The writing itself is competent, and the setting, the modern world influenced by the world of the fey, is interesting (though not fleshed out as well as one would like -- perhaps there's more in the later books). For its target audience I'm sure it's a solid book (though for them, "fey is to vampire as Wicked Lovely is to Twilight" comparisons seem inevitable). It just didn't have enough to really sustain my interest. But I do have an idea for my own story that's consistent with both its feel and its setting (maybe not with the sequels, though) but full of more adventure.
After that, I read the free, non-humor essay-disguised-as-a-story by Scott Adams, God's Debris. Scott makes some very big claims for it in the introduction:
The target audience for God’s Debris is people who enjoy having their brains spun around inside their skulls.A charitable interpretation is that one can make a comparison with those who thought the first Matrix movie was great not for the action sequences but for the philosophy. People tend to attribute a lot of profundity to their first exposure to an idea, not necessarily the best expression of that idea. People who thought the idea of the Matrix was mind-blowing are people who haven't run into those ideas before in any form.

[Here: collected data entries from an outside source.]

Computed values

crystal & symmetry & case & method & result & measured \\
\hline
ScGaGeSiO7 & P1 & -3% biaxial strain in the (001) plane, other dimensions held & DFT-r2SCAN & wavenumber of the lowest-lying optical phonon at the Brillouin zone centre (negative if imaginary) 133.1 1/cm; ⟨ε_∞⟩ 3.451; mean long-wavelength refractive index 1.858 & - \\
WC-type MoN & #187 & +2.4% biaxial strain in (0001), no Poisson relaxation & DFT (LDA) & wavenumber of the lowest-lying optical phonon at the Brillouin zone centre (negative if imaginary) 468.7 1/cm & - \\
Na5Sr2As3 & I4/mmm & - & MACE-MPA-0 (machine-learned potential) & wavenumber of the lowest-lying optical phonon at the Brillouin zone centre (negative if imaginary) 33.28 1/cm & - \\
L12 TiPd3 & - & keeping the TiZn3 lattice & DFT-PBEsol & wavenumber of the lowest-lying optical phonon at the Brillouin zone centre (negative if imaginary) 145.1 1/cm & - \\
AlMoN2 & P-3m1 & - & DFT-PBEsol & wavenumber of the lowest-lying optical phonon at the Brillouin zone centre (negative if imaginary) 237.8 1/cm & - \\
fluorite CdF2 & - & - & DFT-PBEsol & wavenumber of the lowest-lying optical phonon at the Brillouin zone centre (negative if imaginary) 218.2 1/cm; ⟨ε_∞⟩ 2.901; mean long-wavelength refractive index 1.703; birefringence (n_e − n_o) 0.000 & electronic permittivity 2.4, refractive index 1.56 (at 589 nm, 298 K) \\
perovskite AgMgF3 & - & - & DFT (LDA) & wavenumber of the lowest-lying optical phonon at the Brillouin zone centre (negative if imaginary) 64.04 1/cm; ⟨ε_∞⟩ 2.910; mean long-wavelength refractive index 1.706; birefringence (n_e − n_o) 0.000 & - \\
1T-HfS2 & P-3m1 & +2% uniaxial strain along [1-100] & PBE+D3(BJ) & wavenumber of the lowest-lying optical phonon at the Brillouin zone centre (negative if imaginary) 147.1 1/cm; ⟨ε_∞⟩ 8.822; mean long-wavelength refractive index 2.970 & unstrained HfS2 (P-3m1): electronic permittivity 6.2 (in the basal plane, infrared reflectivity), refractive index 2.49 \\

Calculated properties

Formula, Space group, Case, Method, Remark, Result, experiment
orthorhombic GdScO3, -, uniaxial strain ε = +3% along [100], rigid-ion Morse (force field), -, mean atomic volume 13 Å3/atom, unstrained GdScO3 (Pnma): volume 12.47 Å³/atom (diffraction)
cubic BaFeO3, -, ferromagnetic order, DFT-PBEsol, -, DOS within ~0.4 eV of EF 0.262 states/eV per atom; near-EF spin polarization -22.77 %; highest spin moment of any atom 2.859 μB, -
YFeTe3, Pm-3m, -, DFT (LDA), doubtful, magnetic moment 0.3 μ_B/atom, -
monoclinic BaBiO3, "C2/m, No. 12", -, DFT-PBEsol, -, distance from bismuth to the closest atom in its first coordination shell 2.141 Å; longest center-to-vertex distance in the Bi coordination polyhedron 2.288 Å, -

First-principles data

Q: What does PBEsol on r2SCAN+rVV10 geometries give for anatase TiO2 with 2 Er for Ti and 1 O vacancy in 16 formula units (lowest arrangement found, stress-free, space group P1, the ideal anatase cell's axes a ≤ b) (remark: not checked against measurements; the anatase cell is probably only metastable)?
A: The mean Born effective charge of Er along a is 3.87 e, the mean Born effective charge of Er along b is 4.28 e, the mean Born effective charge of Er along c is 4.35 e, the mean Born effective charge of Ti along a is 5.89 e, the mean Born effective charge of Ti along b is 6.25 e and the mean Born effective charge of Ti along c is 5.37 e.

DFT results

r²SCAN+U predicts that orthorhombic NiO3Th in Pnma has a largest altermagnetic splitting of 0.16 eV, a mean altermagnetic splitting of 0.023 eV and a lead of the best altermagnetic order over the best other of 9.4 meV per magnetic atom.

DFT (r2SCAN) predicts that orthorhombic YMnO3 in Pnma has a largest altermagnetic splitting of 0.07 eV, a mean altermagnetic splitting of 0.011 eV and a lead of the best altermagnetic order over the best other of 2.5 meV per magnetic atom.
Computed values

Compound	Space group	Method	Density of states within about 0.2 eV of the Fermi energy [states/eV per atom]
Sn<sub>3</sub>SeS<sub>3</sub>Te<sub>2</sub>	P3m1, no. 156	r2SCAN+D3(BJ)	0.208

formula & space group & system & theory & V/N [Å³ per atom] & expt. \\
\hline
ZrHfBa2O6 & P4/mmm, no. 123 & -1.6% biaxial strain in the (001) plane & DFT-PBEsol & 14.2 & - \\
Al3NiRu2 & P-3m1, no. 164 & at 7.5 GPa & DFT (r2SCAN) & 12.3 & - \\
InAu2Y3 & P4/mmm, no. 123 & +1% biaxial strain in the (100) plane & MS-B86bl & 24.6 & - \\
ZrSc4Cd & P4/mmm, no. 123 & - & hybrid DFT (HSE06) & 23.8 & - \\
Ga4ScN5 & I4/m, no. 87 & - & PET-MAD-S 1.6 (machine-learned potential) & 9.7 & - \\
In4NP2As & R3m, no. 160 & at 6 GPa & PET-MAD-S 1.6 (machine-learned potential) & 22.0 & - \\
WMoCo2 & Cmmm & - & MACE-MPA-0 (machine-learned potential) & 13.0 & - \\
SnGe2C & R3m, no. 160 & at 2 GPa & r2SCAN+SOC & 18.9 & - \\
TiIr7 & Fm-3m & - & SevenNet-l3i5 (machine-learned potential) & 14.4 & - \\
IrPTe & Pca21 & - & PET-MAD-S 1.6 (machine-learned potential) & 18.7 & - \\
Ga2InP2As & I-4m2, no. 119 & - & BEEF-vdW & 23.9 & - \\
InHgZrHf & I4/mmm, no. 139 & at 15 GPa & DFT (LDA) & 18.1 & - \\
BiLuRb2S4 & P2/m, no. 10 & at 4 GPa & r2SCAN+rVV10+SOC & 25.2 & - \\
TaWRu4Ir2 & C2/m & - & hybrid DFT (HSE06) & 14.2 & - \\
Ga3AlP2As2 & R3m & - & PET-OMat-S (machine-learned potential) & 22.3 & - \\
ZnLiKSe2 & I-4m2, no. 119 & - & PET-OMat-S (machine-learned potential) & 24.0 & - \\
AgNa4I5 & Immm, no. 71 & - & rev-vdW-DF2 & 32.0 & - \\
Cd2Pb2S3Se & R-3m, no. 166 & - & DFT (r2SCAN) & 24.0 & - \\
Al2Ga3P3Sb2 & Imm2, no. 44 & - & PET-OMat-S (machine-learned potential) & 24.1 & - \\
CaY2InS & P4/mmm & - & WC & 27.3 & - \\
Zn3CdMgO5 & R3m, no. 160 & - & Hartree-Fock+SOC & 12.9 & - \\
Al2ZnAuY & I4mm, no. 107 & - & N12 & 18.6 & - \\
Pb5Si2C & P3m1, no. 156 & - & DFT (r2SCAN) & 27.9 & - \\
VRh & Cmmm & - & DFT (LDA) & 12.9 & VRh (P4/mmm): volume 13.58 Å³/atom (diffraction) \\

Crystal & Symmetry & Case & Functional & Substitution energy [eV] \\
\hline
trigonal Mo₂Ta & P3̄m1 & manganese substituting for molybdenum (next to 2 Mo and 6 Ta), 1 of 24 replaced & PBEsol & 0.3 \\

Calculated properties

Calculations on Sb2AsS2 (C2/m, no. 12) with r²SCAN+rVV10 yield a calculated density of 5.18 g/cc, an energy relative to competing phases of -9 meV/atom and an atomisation energy per atom of 3.19 eV per atom. When it is measured, the density is 5.21 g/cm³ (paakkonenite).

In5Sb3Te3 [Pmm2] was studied in GAM, where its ΔEf equals -0.15 eV/atom.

Calculated properties

When Ag2 Co1 S6 Ti2 (C2/m, No. 12) is calculated with HSE06, the largest unsigned sphere-projected magnetic moment among titanium sites is 0.41 μB.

Simulation summary

Crystal; Space group; System; Method; Remark; Result; measured
Co3S4; Fd-3m; -; r2SCAN meta-GGA; -; spin moment of cobalt 2.02 μ_B; -
CoGe3La; I4mm, tetragonal; -; optB88-vdW; -; spin moment of cobalt 0.00 μ_B; -
Co2MnGe; Fm-3m; -; r2SCAN+rVV10; -; "spin moment of cobalt 1.04 μ_B; spin moment of manganese 3.15 μ_B"; ordered moment 0.93 μB (for Co, XMCD), ordered moment 3.61 μB (for Mn, spin moment, neutron scattering)
CoCr2O4 spinel; -; -; r2SCAN meta-GGA; -; spin moment of cobalt 2.40 μ_B; -
CoP; Pnma, orthorhombic; -; B3LYP; -; spin moment of cobalt 0.36 μ_B; -
C2CoLu; Amm2, orthorhombic; -; BLYP; -; spin moment of cobalt 0.00 μ_B; -
hcp Co; P6_3/mmc, hexagonal; -; r2SCANh; -; spin moment of cobalt 2.02 μ_B; ordered moment 1.71 μB (powder, for Co)
Heusler Co2SnTi; -; -; r2SCAN+D4; -; "spin moment of cobalt 1.24 μ_B; spin moment of titanium 0.22 μ_B"; ordered moment 1.03 μB (for Co, Moment per Co)
CoS2; Pa-3, cubic; -; rVV10; -; spin moment of cobalt 0.92 μ_B; ordered moment 0.9 μB (pyrite, for Co, 2 K)
CdI2-type Br2Co; -; -; RPBE; -; spin moment of cobalt 2.50 μ_B; ordered moment 2.8 μB (for Co, neutron diffraction)
Co2FeSi; Fm-3m, cubic; -; AM05; -; "spin moment of cobalt 1.28 μ_B; spin moment of iron 2.66 μ_B"; ordered moment 1.2 μB (L2_1 full Heusler, for Co, 300 K, XMCD at L2), ordered moment 2.6 μB (L2_1 full Heusler, for Fe, 300 K, XMCD at L2)
Co3O4; Fd-3m; -; AM05; -; spin moment of cobalt 2.00 μ_B; ordered moment 3.02 μB (normal spinel, for Co)
calcite-type CCoO3; -; -; PBE+D3; D3 may have made this false; spin moment of cobalt 2.48 μ_B; -
inverse spinel CoGa2O4; Imma, orthorhombic; -; GGA-PBE; -; spin moment of cobalt 2.46 μ_B; -
Al2Co3O12Si3; Ia-3d, cubic; -; r2SCAN+D3; D3 may have made this false; spin moment of cobalt 2.63 μ_B; -
Co2TiSi; Fm-3m; -; DFT-LDA; -; "spin moment of cobalt 0.70 μ_B; spin moment of titanium 0.02 μ_B"; -
B2 AlCo; Pm-3m, cubic; -; r2SCAN+rVV10; -; spin moment of cobalt 0.57 μ_B; -
CsCl-type CoHf; -; -; r2SCAN meta-GGA; -; spin moment of cobalt 1.43 μ_B; -
Heusler AlCo2Ti; -; -; vdW-DF3-opt2; -; spin moment of cobalt 0.59 μ_B; ordered moment 0.35 μB (for Co)
Cu2CoSnS4; I-42m; on the r2SCAN structure; r2SCAN with its own U and V; -; spin moment of cobalt 2.58 μ_B; -
perovskite CoF3Rb; -; -; HSE06+D3; -; spin moment of cobalt 2.65 μ_B; CoF3Rb (phase not stated): ordered moment 3 μB (for Co, 4.2 K)
Sr2Co2O5; Ima2; -; DFT-LDA; -; "spin moment of cobalt 1.65 μ_B; spin moment of oxygen 0.17 μ_B"; ordered moment 3.12 μB (for Co, give or take 0.13, the larger of two, on the octahedral site, at 10 K, by neutron diffraction, on a powder)
CoGa3; P4_2/mnm, tetragonal; -; MS2; -; spin moment of cobalt 0.00 μ_B; -
double perovskite Ba2CoO6W; -; -; GGA-PBE; -; spin moment of cobalt 2.51 μ_B; ordered moment 2 μB (for Co, at 2 K, by neutron diffraction, on a powder)
rock-salt CoO; Fm-3m, cubic; -; GGA-PBE; -; spin moment of cobalt 2.35 μ_B; ordered moment 3.8 μB (for Co, bulk)
trogtalite (CoSe2); -; -; HSE06 hybrid DFT; -; spin moment of cobalt 1.17 μ_B; -
Co2Al5; P63/mmc; -; DFT-LDA; -; spin moment of cobalt 0.00 μ_B; -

## titania(B) (C2/m), uniaxially strained by +1.2% along [010]
DFT-PBEsol results
directionally averaged hole effective mass (harmonic mean): 3.520 m_e
experimental value: unstrained TiO2 (anatase, I41/amd): hole mass = 0.8 m_e (298 K)

## hexagonal Mo₃WSe₈ (P6̄m2), uniaxially strained by -0.5% along [11̄00]
HSE06@PBE results
theoretical lowest direct band-gap energy E_dir: 2.011 eV

## hexagonal MoTiN₂ (P6̄m2)
DFT-PBEsol results
atomic volume: 11 Å³ per atom

## CdI2-type cobalt dibromide, NSP calculation
DFT (LDA) results
atomic volume: 19 Å³ per atom

## HgTe (P3221), +0.5% biaxial strain in the (0001) plane
GW (G0W0@PBE) results
theoretical lowest direct band-gap energy E_dir: 1.303 eV
experimental value: unstrained HgTe (zincblende, F-43m): band gap = 0.0 eV (298 K, zero-gap, direct)

## GaInSe₂, atomically thin sheet
DFT-HSE06 results
theoretical lowest direct band-gap energy E_dir: 2.314 eV

## KSrVO4 (Pnma), +1.5% biaxial strain in the (100) plane
rSCAN results
directionally averaged hole effective mass (harmonic mean): 2.440 m_e

## niobium metal (Nb), under 10 GPa
DFT-PBE results
atomic volume: 17 Å³ per atom
experimental value: Nb (Im-3m) at ambient pressure: volume = 18.07 Å³/atom (diffraction)

## Mn2AsP2 (P63/mmc)
rev-vdW-DF2 results
mean density of states in a window of roughly ±0.2 eV centred on EF: 0.732 states/eV per atom

## Sn3S2Se4 (Cm)
PET-OMat-S+D3(BJ) (machine-learned potential) results
ΔHf: -0.4 eV/atom

## tetragonal CuNiRh (I4mm), +2% (001) biaxial strain
DFT-PBE results
atomic volume: 13 Å³ per atom

## rock-salt hafnium mononitride
DFT-r2SCAN results
atomic volume: 12 Å³ per atom
experimental value: volume = 11.53 Å³/atom (diffraction)

## trigonal Zn₂HgSeTe₂ (P3m1), -3.6% (0001) biaxial strain
DFT-PBEsol results
unit cell dimension a: 4.137 Å
unit-cell parameter c: 10.87 Å
density: 6.856 g cm⁻³
nearest-neighbor distance averaged over all atoms: 2.550 Å
shortest Te–X distance (X in the first shell): 2.582 Å
distance from tellurium to the furthest atom in its first coordination sphere: 2.752 Å

## B2 GaIr
DFT-PBEsol results
remark: without LO-TO splitting
highest Γ-point phonon frequency: 183 cm-1

## hexagonal Sn₃WTe₈ (P6̄m2)
DFT-HSE06 results
theoretical Eg: 0.0 eV

## indium monotelluride (InTe), atomically thin sheet, under an in-plane biaxial strain of -1%
DFT (LDA) results
strain energy: 1.581 meV per atom
average in-plane stress σ2D (+ tensile, − compressive): -0.660 N/m

## NbFeSb (F-43m)
PBEsol+U results
remark: without LO-TO splitting
highest Γ-point phonon frequency: 266 cm-1

## monoclinic NiCo₄Rh (Cm)
DFT-PBE results
unit cell dimension a: 9.278 Å
b: 2.570 Å
unit-cell parameter c: 6.008 Å
density: 9.532 g cm⁻³
nearest-neighbor distance averaged over all atoms: 2.476 Å
angle between the a and c axes of the conventional cell: 104.9 deg

## tetragonal Ti₂SnPb₃O₉ (P4/mmm)
DFT-PBEsol results
average electron effective mass: 0.69 m_e

## orthorhombic VHf₂IrO₈ (Cmm2)
MACE-MPA-0 (machine-learned potential) results
remark: without LO-TO splitting
highest Γ-point phonon frequency: 705 cm-1

## tetragonal MnCaSO₂ (P4/mmm), under 6 GPa
revTPSS results
theoretical Eg: 0.0 eV

## MoSnSe₄, atomically thin sheet
DFT-PBE results
work function: 5.3 eV

## trigonal WSSe (P3̄m1), -1% (0001) biaxial strain
PBE+D3(BJ) results
remark: doubtful: the gap is so narrow that the bands may be inverted
average electron effective mass: 0.63 m_e

## cubic CoBe (Pm3̄m)
DFT-PBEsol results
mean density of states in a window of roughly ±0.2 eV centred on EF: 0.938 states/eV per atom
mean magnitude of the group velocity on the Fermi surface: 3.543 10⁵ m/s
spin polarization ratio near the Fermi energy: -47.73 %
max. atomic spin moment ms: 0.352 Bohr magnetons
directionally averaged bare plasma frequency: 7.102 eV
mean ρ0 × λ over crystal directions: 4.760 10⁻¹⁶ Ω m²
- Bi2Sb2SeTe5 in Pm, nanosheet, 1 layer thick: PET-OMAD-S (machine-learned potential) (remark: doubtful: it includes the strain energy of another functional's geometry) energy of formation -0.2 eV/atom
- Cr2MnS4 in Fd-3m: PBEsol lattice constant a 9.859 Å; vs expt.: a = 10.11 Å (spinel)
- Mo12IrRhNi2 in Fm-3: PBE density of states within about 0.4 eV of the Fermi level 1.150 states/eV per atom, energy of mixing from Mo6IrNi and Mo6RhNi in the Pm-3 structure -0.520 meV/atom
- LiGaTe2 in R3m, (11-20) surface, 8.7 Å film: optB86b-vdW electron affinity 4.4 eV
- TiSnS4 in C2/m, sheet, 1 layer: PBE+D3(BJ) electron affinity 6.3 eV
- ordered In0.5Al0.5N in P3m1, neutral vacancy on the indium sublattice (site 1 of 3), supercell of 36 atoms: LDA (remark: doubtful: the moment doesn't fit the electron count, so bands are partly filled on this k-mesh) net spin moment of the cell 2.703 μB, largest spin moment on one atom 0.870 μB
- Ga2Al3InAs6 in P3m1: PET-MAD-S 1.6+D3(BJ) (machine-learned potential) volume 23 Å³/atom
- δ′-NbN: WC density of states within about 0.2 eV of the Fermi level 0.315 states/eV per atom, mean Fermi velocity 4.098 10⁵ m/s
- SnBaF4 in P4/nmm: PET-MAD-S 1.6+D3(BJ) (machine-learned potential) volume 17 Å³/atom
- (11-20)-oriented ordered Ta0.5Nb0.5C surface in P-6m2, slab thickness = 7.6 Å: PBE (remark: doubtful: it includes the strain energy of another functional's geometry) surface energy 2.6 J/m2
- (010)-oriented Ta3CN2 surface in Amm2, slab thickness = 13.5 Å: r2SCAN mean distance to the nearest neighbour 2.054 Å, distance between the film's outermost nuclei 12.70 Å, shortest distance between two atoms 1.956 Å
- beta-tin Si in I41/amd: PBE volume 15 Å³/atom; vs expt.: Si (Fd-3m): volume 20.02 Å³/atom (298 K, diffraction)
- scheelite-type ZrGeO4: HSE06@PBE calculated band gap 6.0 eV
- (0001)-oriented hexagonal WSi2 surface, slab thickness = 6.6 Å: PBE surface energy 2.0 J/m2
- α-PbO2-type GeO2 in Pbcn: rigid-ion Morse (force field) volume 9 Å³/atom; vs expt.: GeO2 (P42/mnm): volume 9.21 Å³/atom (diffraction)
- (010)-oriented Mo3Ta2 surface in Fmmm, slab thickness = 9.2 Å: LDA (VWN) (remark: doubtful) density of states within about 0.2 eV of the Fermi level 0.768 states/eV per atom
| crystal | symmetry | theory | remark | result |
|---|---|---|---|---|
| TiCo2Ni6 | C2/m | r2SCAN | - | m(Ti) -0.37 μB; m(Co) 1.83 μB |
| TlPb2YBr8 | P2/m | r2SCAN+rVV10 | - | computed E_g^dir 3.18 eV; computed band gap with SOC 2.39 eV |
| Ca2MgMoN4 | Pmn2_1 | r2SCAN | - | occupation n_4d per Mo atom 3.8; centre of gravity of the occupied Mo 4d states with respect to the top of the valence band -3.30 eV; occupation n_2p per N atom 4.5; centre of gravity of the occupied N 2p states with respect to the top of the valence band -1.78 eV |
| LaMoMnSi2 | I-4m2 | r2SCAN | - | modulus of the molybdenum nuclear quadrupole coupling e²Qq/h 3.02 MHz; highest NQR transition frequency for Mo 0.906 MHz; electric field gradient (EFG) V_zz at manganese nuclei 3.04 ×10²¹ V/m²; EFG asymmetry (Mn) 0.00; modulus of the manganese nuclear quadrupole coupling e²Qq/h 24.3 MHz; highest NQR transition frequency for Mn 7.28 MHz |
| FeCr2SeS3 | Imm2 | r2SCAN | - | m(Se) -0.12 μB |
| MnGa2S4 | I-4 | r2SCAN | - | hydrostatic pressure coefficient of the energy gap -17.3 meV/GPa; computed dE_g/d ln V 0.77 eV; slope of ln(magnetic moment) vs. ln(volume) 0.05; modulus of hydrostatic compression 44.3 GPa |
| TiTa2W8 | C2/m | r2SCAN | - | L* 79; a* (CIELAB colour) 1; CIE b* 3; chroma (C*_ab) 3 |
| Li3PaNp3S8 | R-3m | r2SCAN shifted to the HSE06 gap | - | n_o(589 nm) 3.45; refractive index along the c axis at 589 nm 2.16 |
| Y3Mn2Fe7 | R-3m | r2SCAN | - | mean Bader charge on yttrium atoms 1.49 e; mean Bader charge on manganese atoms -0.15 e; mean Bader charge on iron atoms -0.60 e |
| Sr6Bi2SbN | P2_1/c | r2SCAN+rVV10 | - | modulus of the antimony nuclear quadrupole coupling e²Qq/h 85.2 MHz; highest NQR transition frequency for Sb 23.1 MHz; electric field gradient (EFG) V_zz at nitrogen nuclei -0.84 ×10²¹ V/m²; EFG asymmetry (N) 0.98; modulus of the nitrogen nuclear quadrupole coupling e²Qq/h 0.414 MHz; highest NQR transition frequency for N 0.412 MHz |
| SrNi3Si2 | P6_3/mmc | r2SCAN | - | average Bader volume per Sr atom 19.0 Å3; average Bader volume per Ni atom 14.2 Å3; average Bader volume per Si atom 16.5 Å3 |
| CdNpMoO6 | P4_2nm | r2SCAN | - | effective mass of electrons 3.10 m_0 |
| Ni3TeSe | P2_1/m | r2SCAN | - | bulk modulus B_0 85 GPa |
| CuMgMn4O8 | P1 | r2SCAN+U | - | modulus of the magnesium nuclear quadrupole coupling e²Qq/h 3.17 MHz; highest NQR transition frequency for Mg 0.907 MHz |
| TaNbMoCr | F-43m | r2SCAN | metallic, and in good metals electrons carry most of the heat | B/G ratio 2.23; v_l 5.26 km s⁻¹; shear sound velocity 2.79 km s⁻¹; average sound velocity 3.11 km s⁻¹; characteristic Debye temperature Θ 369 K; amorphous limit of the lattice thermal conductivity 0.95 W/(m K) |
| C6H8N4O4 | Cc | r2SCAN+rVV10 shifted to the HSE06 gap | - | refractive index n for 589 nm light polarised at 37° to the c axis 1.61; refractive index at 589 nm for light polarized along b 1.82; index of refraction at 589 nm along a principal axis tilted 32° from a 1.90 |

First-principles data

thermal ALD recipe for Ru on Ru(0001) (pulse order: (EtC6H5)Ru(1,3-chd), CH₃OH), doses: 10 Pa for 2 s then 100 Pa for 10 s, with 5 s purges, PhEt: ethylbenzene, chd: 1,3-cyclohexadiene by a mean-field microkinetic model on optB88-vdW//rev-vdW-DF2 (worse than guessing on published processes) (remark: this model missed its lab check; the model has no sink for the precursor's carbon, so any that stays limits growth; no growth of Ru, with solid C favoured; that may be false, as this functional puts deposition too far uphill) => net Ru loading per cycle at T = 100 °C 0.00 atoms/nm², net Ru loading per cycle at T = 200 °C 0.00 atoms/nm², net Ru loading per cycle at T = 300 °C 0.00 atoms/nm², net Ru loading per cycle at T = 400 °C 0.00 atoms/nm²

Calculated properties

1. Ga$_4$Al$_3$N$_7$ [R3m], in the Sc$_4$Al$_3$N$_7$ lattice: HISS calculated minimum direct energy gap 3.308 eV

The description of reality in God’s Debris isn’t true, as far as I know, but it’s oddly compelling. Therein lies the thought experiment: Try to figure out what’s wrong with the simplest explanations. The central character states a number of scientific “facts.” Some of his weirdest statements are consistent with what scientists generally believe. Some of what he says is creative baloney designed to sound true. See if you can tell the difference.
You might love this thought experiment wrapped in a story. Or you might hate it. But you won’t easily get it out of your mind.
But I am not sure I can even give Scott that much credit. The fact is, telling the difference between the baloney and the "facts" is not that hard at all. Almost all of it is baloney, and the same trick is used over and over and over to connect things -- simply avoiding connecting them, but saying them sequentially very fast. And it's not very compelling. Maybe some of it would be to someone who has never thought about these things, but I think even in that case, Scott is overstating the case and overselling the profundity and impactfulness of the ideas.
On the positive side, the PDF is formatted very nicely and reads excellently on the Kindle, almost as good as a native Kindle document, without even rotating the display (in fact it worked better unrotated).
In both cases, I don't intend to read the sequels. Instead, I've moved on to a modern crime murder mystery thingie that I got free, called The Pawn. It seemed like suitable reading for a trip, but I only got a bit into it before we arrived, and then I never spent any time reading after that (most of the time I might have spent reading I spent writing). So now I have to finish it before delving into something deeper.